In an attempt to get a bit more structure into my life, I’ve decided to overhaul arduity and to move it more in the direction of poets and their work but with the same objective of encouraging ‘lay’ readers to pay attention to this material.
Apart from tidying up some of the navigation and a few of the very many typos, I’ve spent most of today writing about ‘Comus’ because the Geoffrey Hill section is a bit thin and doesn’t contain any direct examples of the work. Then there is the fact that I really like writing about this particular sequence as it’s the one that converted me to his work.
After much internal deliberation I’ve also mentioned on the Hill index page that the last three books might not be very good but, for the moment, I haven’t spelled out how utterly dismal ‘Oraclau’ actually is.
Having now read what I’ve written on ‘Comus’, which I still think of as one of the clearer sequences, I’m now beginning to dither. Two years ago I had a typical user in mind, a keen reader of poetry with a reasonable level of intelligence who is nevertheless deterred from this work because of its density, word use and allusions and by the critical chatter that surrounds it. This had been my experience and it took a very positive review of ‘Comus’ by Nicholas Lezard to attempt to tackle this kind of stuff. So, the tone was to be one of positive encouragement together with an overview of the tricks of the late modern trade.
Having now re-read some of the initial content, I’ve decided that most of it is more didactic and patronising than intended and that it lacks personal enthusiasm and tends to glide over some of the very real obstacles to access.
Starting with enthusiasm, I’ve tried with this blog to find different ways to do avid pleasure and admiration. Sometimes this ‘works’ and on other occasions it falls flat on its face but my point is that I do try to communicate the pleasure/provocation/incitement that I get from some of this material on Bebrowed whereas I haven’t with Arduity. With regard to obstacles, I’ve just written something that indicates that the reader may benefit from some baseline knowledge of-
- Wyatt and Surrey;
- Boethius and Fortune and/or Providence;
- the relationship between Andrew Marvell and John Milton;
- the red Tories of the 1820s
- Hopkins’ improvisations on ‘self’, ‘inscape’ and ‘selving’

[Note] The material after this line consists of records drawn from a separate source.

* Tl2AgICl2 (No. 65): r²SCAN volumetric mass density 6.54 g/cm^3, E_hull (compound itself excluded from the hull) 34 meV per atom
* Nb4C3Cl2 (No. 164): vdW-DF3-opt2 volumetric mass density 6.33 g/cm^3, N(E_F) 0.299 per eV per atom
* NbSi (No. 63): r²SCAN volumetric mass density 6.55 g/cm^3, E_hull (compound itself excluded from the hull) 40 meV per atom, E_coh per atom 6.15 eV/atom, N(E_F) 0.51 per eV per atom
* CsSbP2S6 (No. 143): r2SCAN+rVV10 volumetric mass density 2.75 g/cm^3, E_hull (compound itself excluded from the hull) 44 meV per atom, E_coh per atom 3.47 eV/atom
* ordered Hg0.2Cd0.4Zn0.4 (No. 166): r2SCAN+rVV10 volumetric mass density 9.80 g/cm^3, E_hull (compound itself excluded from the hull) 119 meV per atom, E_coh per atom 1.24 eV/atom, N(E_F) 0.29 per eV per atom
* Fe2CoAs2P4 (No. 2): r²SCAN volumetric mass density 6.08 g/cm^3
* LiLuMo3O8 (No. 186): r2SCAN+U volumetric mass density 6.58 g/cm^3, E_hull (compound itself excluded from the hull) 95 meV per atom
* SrOs2Si2 (I4/mmm): r²SCAN volumetric mass density 9.56 g/cm^3, E_hull (compound itself excluded from the hull) 58 meV per atom, E_coh per atom 5.97 eV/atom, N(E_F) 0.44 per eV per atom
## CsIn5S8 (space group C2/m), (101) surface
r2SCAN meta-GGA results
surface energy: 0.32 J/m²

First-principles data

crystal; symmetry; functional; calculated energy band gap [eV]
Y4PdGa3; Imm2, #44; DFT-PBEsol; 0.00
CdHgZn6Te8; Cm; PBEsol0; 2.00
Calculated properties

ReGe2 (C2/m), (40-1) surface / RPBE / workfunction 4.5 eV
Li3Pd intermetallic (Fm-3m, no. 225), (1 1 1)-oriented surface / the study of adsorption in the RPA (on RPBE's orbitals and structures) / energy of on-top H relative to its most favourable other adsorption site in the random phase approximation 0.14 eV
lithium trititanate (P21/m, no. 11) / HSE / computed direct band gap 4.89 eV / calculated density 3.44 g/cm³ / decomposition energy (negative if stable) 16 meV per atom
Ga2CuAsSe2 (Cm, no. 8) / HSE06+D3 / computed band-gap energy 1.3 eV
SrPd3Ga2 (P6/mmm) / r²SCAN / calculated density 8.20 g/cm³ / decomposition energy (negative if stable) -58 meV per atom / E_coh per atom 4.11 eV/atom / density of states at the Fermi level 0.19 per eV per atom
copper iridium oxide (Cu2IrO6) (Pnnm, no. 58) / r²SCAN / calculated density 7.35 g/cm³ / decomposition energy (negative if stable) 118 meV per atom / E_coh per atom 4.12 eV/atom / density of states at the Fermi level 0.51 per eV per atom
La6Ir3Pd intermetallic (P21/m, no. 11), (1 0 -2)-oriented surface / r²SCAN / workfunction 2.8 eV
yttrium gallium nitride (Y3GaN2) (P63/mmc, no. 194), (10-10)-oriented surface / r²SCAN (remark: on (10−10), nearest to Y) / E_a(H2(g) dissociative adsorption, r2SCAN) 0.002 eV / DFT-r2SCAN transition-state energy for bond cleavage in H2 0.00 eV
potassium lutetium oxide (KLuO2) (R-3m, no. 166) / G₀W₀@r2SCAN, before the exciton / computed fundamental gap from G0W0 without electron–hole interaction 6.16 eV
aurous cyanide (P6mm, no. 183), H interstitial (H_i) / the study of a defect in HSE06 (with r2SCAN+rVV10's lattice and size correction) / HSE06 energy separation between the deepest defect level and the nearest band edge 0.25 eV / H_i donor depth below the CBM, calculated with the HSE06 hybrid functional 0.25 eV / formation energy of interstitial H⁺ at the valence band maximum (HSE06, relative to H2 gas) 0.76 eV
AgPS (Pnma) / r2SCAN+rVV10 / V/N 20 Å³ per atom
silver magnesium gallium selenide (AgMg2GaSe4) (Pmn21, no. 31) / HSE / computed direct band gap 2.55 eV / computed band gap with SOC 2.46 eV / calculated density 4.35 g/cm³ / decomposition energy (negative if stable) 3 meV per atom
Li3YCu8 intermetallic (R3m, no. 160) / r²SCAN / calculated density 6.05 g/cm³ / decomposition energy (negative if stable) 15 meV per atom / E_coh per atom 3.43 eV/atom / density of states at the Fermi level 0.39 per eV per atom
magnesium cadmium beryllium telluride (Mg8CdBe7Te16) (I-4, no. 82) / HSEsol / magnetic moment 0.0 Bohr magnetons per atom
La3Ni3Sn intermetallic (Cmcm, no. 63) / r²SCAN / shear modulus μ 15 GPa / tensile modulus 41 GPa
dolerophanite (copper oxysulfate) / r2SCAN+U / V/N 12 Å³ per atom; vs experiment: volume = 11.94 Å³/atom (diffraction)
First-principles data

With PBE, we obtain for Pd3PtGe4 (Pm) a density of states N(E) averaged over approximately EF ± 0.4 eV of 0.295 states/eV per atom and an energy of mixing ΔE_mix (reference states: PtGe and PdGe, both in space group Pnma) of -7.778 meV/atom.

Calculated properties

compound	space group	lab value	method	calculated band gap [eV]
SrPbTi2O6	P4mm	Pb0.5Sr0.5TiO3 (alloy): optical gap 3.55 eV (film)	HSE03	2.48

- the meaning and usage of ‘couvade’
My dithering stems from not knowing how my intended user would respond to this kind of exposition. I did some self-censoring in that I haven’t done chapter and verse on ‘selving’, I’ve omitted almost completely the workings of grace and have merely mentioned Hill’s promotion of poetry as memorialisation. I tell myself that this isn’t being too dishonest and explication of some of the above does at least let users know what they might be in for.
However, there is this lingering doubt that a line has been crossed and that (again) I’m writing for myself rather than for the user and that I haven’t injected enough enthusiasm to counteract the density of the references/tone/theme. This is even harder to judge. I have been known to opine that anyone who doesn’t like a certain poem is obviously devoid of a soul and have resorted, on occasion, to quite florid hyperbole but there are very few times when I’ve said what I needed to say. Those that do come to mind have tended to be more personal and immediate rather than considered and/or mannered. For example, I’m reasonably happy about my writing about Keston Sutherland, Amy De’Ath, Sarah Kelly and Andrew Marvell but I don’t think I’ve been as spontaneous as I should about Paul Celan, Vanessa Place and Timothy Thornton.

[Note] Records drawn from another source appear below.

First-principles data

Crystal & Space group & Theory & V/N [Å3/atom] & observed \\
\hline
C$_{16}$H$_{12}$Cl$_2$O$_3$ & Cc, monoclinic & r2SCAN+rVV10 & 10.2 & - \\
Fe1 O6 V2 & P$\bar{1}$, triclinic & r2SCAN+U & 11.2 & - \\
Au4 Zn3 & I4/mmm, tetragonal & r²SCAN & 16.3 & - \\
H5 N1 Pu3 & C2/c, monoclinic & r²SCAN & 13.0 & - \\
Ga2 Mg3 Ni2 & Pbcm, orthorhombic & r²SCAN & 16.3 & - \\
GdCu2Zn3 & P6/mmm & r²SCAN & 15.8 & - \\
LaGdS3 & Pnma & r²SCAN & 23.8 & - \\
Ag2 Se3 Sn1 & Cmc2$_1$, orthorhombic & r2SCAN+rVV10 & 27.4 & - \\
Y6SnSe3S2 & C2/m & r²SCAN & 24.1 & - \\
ordered CaPd$_2$As$_{1.5}$P$_{0.5}$ & P$\bar{4}$m2, tetragonal & r²SCAN & 18.7 & - \\
Pt3 Rh2 V1 & Fddd, orthorhombic & r²SCAN & 14.4 & - \\
ZrVAs & Pnma & r²SCAN & 16.7 & - \\
Eu1 Ge1 Rb1 S4 & P2$_1$, monoclinic & r2SCAN+rVV10 & 26.7 & - \\
Eu11 Sb12 Zn6 & C2/m, monoclinic & r2SCAN+rVV10 & 28.5 & - \\
Ni1 Rb1 S3 Y1 & P2$_1$/m, monoclinic & r2SCAN+rVV10 & 25.7 & - \\
F1 N1 Ni1 & P$\bar{3}$m1, trigonal & r2SCAN+rVV10 & 9.8 & - \\
C$_2$H$_6$O & Pc, monoclinic & r2SCAN+rVV10 & 7.6 & volume = 8.29 Å³/atom (87 K, diffraction) \\
Ba1 Mn1 S3 Sr1 & Pnma, orthorhombic & r2SCAN+rVV10 & 25.3 & - \\
K1 Ni2 Se3 & R$\bar{3}$m, rhombohedral & r²SCAN & 22.9 & - \\
Ti4Ir5Ga & P4/mmm & r²SCAN & 14.7 & - \\
Sn4As3P & P4/mmm & r²SCAN & 23.2 & - \\
Ga1 La5 Ni2 & I4/mcm, tetragonal & r²SCAN & 26.9 & - \\
Co1 Mg2 P2 Ru1 & Ibam, orthorhombic & r²SCAN & 14.7 & - \\
C$_{12}$H$_{24}$HgI$_2$O$_6$ & C2/m, monoclinic & r2SCAN+rVV10 & 10.1 & volume = 10.70 Å³/atom (293 K, diffraction) \\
Calculated properties

Calculations on substitutional Cl at the Ni site of the Σ5 (310)[001] symmetric tilt grain boundary in CsCl-type NiAl (on a Ni site at a distance of 1.3 Å from the grain boundary plane, 1 solute atom per 0.78 nm² of boundary) with r²SCAN (remark: not checked against measurements; the solute relaxes over 1 Å off that site) yield an E$_{seg}$ relative to a substitutional site in bulk NiAl (negative if bound) of -1.20 eV.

According to LDA on r²SCAN+rVV10 geometries, a freestanding (001)-oriented film of θ-phase Al2O3 (C2/m, 6 cation layers thick) (Miller indices referred to a 11.8 × 2.9 × 5.6 Å cell, 2×1 surface cell, 1 H2O adsorbed per 34 Å² cell on each surface) (remark: not checked against measurements) has an E − E(bulk R-3c corundum + free H2O) at 0 K of 248.3 meV per cation and an energy of the crystal that it was cut from relative to the bulk α (corundum, R-3c) phase of 127.8 meV per cation.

For once, this isn’t an imaginary problem. Tomorrow I intend to write a couple of thousand words on ‘The Triumph of Love’ and I’ll enjoy this because it’s a wonderful piece of work that is also completely bonkers in term of tone and rationale. I do want to emphasise this level of eccentricity but also let users know that they will need to deal with the workings of Grace, the nature of purgatory and the Bradwardine problem. To do otherwise would be fundamentally dishonest. I’m also tempted to liven things up by including some psychopathology with regard to class background and childhood but this would only be to create a quite spurious frisson.

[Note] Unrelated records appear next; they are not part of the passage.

DFT results

DFT (r2SCAN) gives orthorhombic VZrHf$_2$N$_4$ (Pmmm) a net magnetic moment of 0.27 μB/atom.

| compound | space group | case | functional | remark | effective mass of electrons [m_0] |
|---|---|---|---|---|---|
| SnGe$_3$S$_4$ | Pm | - | LDA | - | 0.24 |
| Hf$_2$ZrMg$_3$O$_9$ | P4/mmm | - | r²SCAN | - | 0.30 |
| TaBiSr$_2$O$_6$ | I4/m | - | PBE | - | 0.59 |
| Ga$_2$AlIn$_3$N$_6$ | P31m | +3% strain along [0001], no Poisson relaxation | PBE | - | 0.08 |
| InAgNa$_2$F$_6$ | Fm$\bar{3}$m | - | PBEsol | - | 0.49 |
| CaH$_2$O$_2$ | - | ultrathin sheet | r²SCAN | - | 0.76 |
| SnTiBa$_2$O$_6$ | P4/mmm | +1.2% axial strain in the [001] direction | LDA+U | - | 0.32 |
| LiNa$_3$S$_4$ | P$\bar{3}$m1 | +1.2% equibiaxial strain in (0001) | vdW-DF-cx | - | 0.79 |
| Ga$_3$PAs$_2$ | Cc | +2.25% biaxial strain parallel to (010), zero out-of-plane strain | PBEsol | - | 0.03 |
| W4Se5Te3 | P3m1 | - | PBE | - | 0.55 |
| TiZrCa$_2$O$_6$ | P4/mmm | - | r²SCAN | doubtful | 0.72 |
| MoW$_3$S$_2$Se$_6$ | P3m1 | -1.6% equibiaxial strain in (0001) | GFN1-xTB (tight binding) | - | 1.07 |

Computed values

HISS run on N vacancy with added Cl near the interface of SiO2 on Si3N4, within non-crystalline SiO2, 1.1 Å from interface no. 1 (remark: one site in one model; shallow levels aren't counted) finished: energetically favored charge state with the Fermi level at the top of the valence band of amorphous Si3N4 = 2 e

There is also the fact that I think it is one of the very best things to be written in the last forty years yet I don’t agree with either its centrasl ‘point’ which seems stupidly naive or its level of self-admiration. How do I include these concerns without going into enormous detail about arguments that are quite preipheral to my enjoyement of the work?
In conclusion, any thoughts on the above would be most welcome as would any views on the direction that Arduity should now take, bearing in mind that this has been about presenting an alternative to the academy rather than a supplement to it.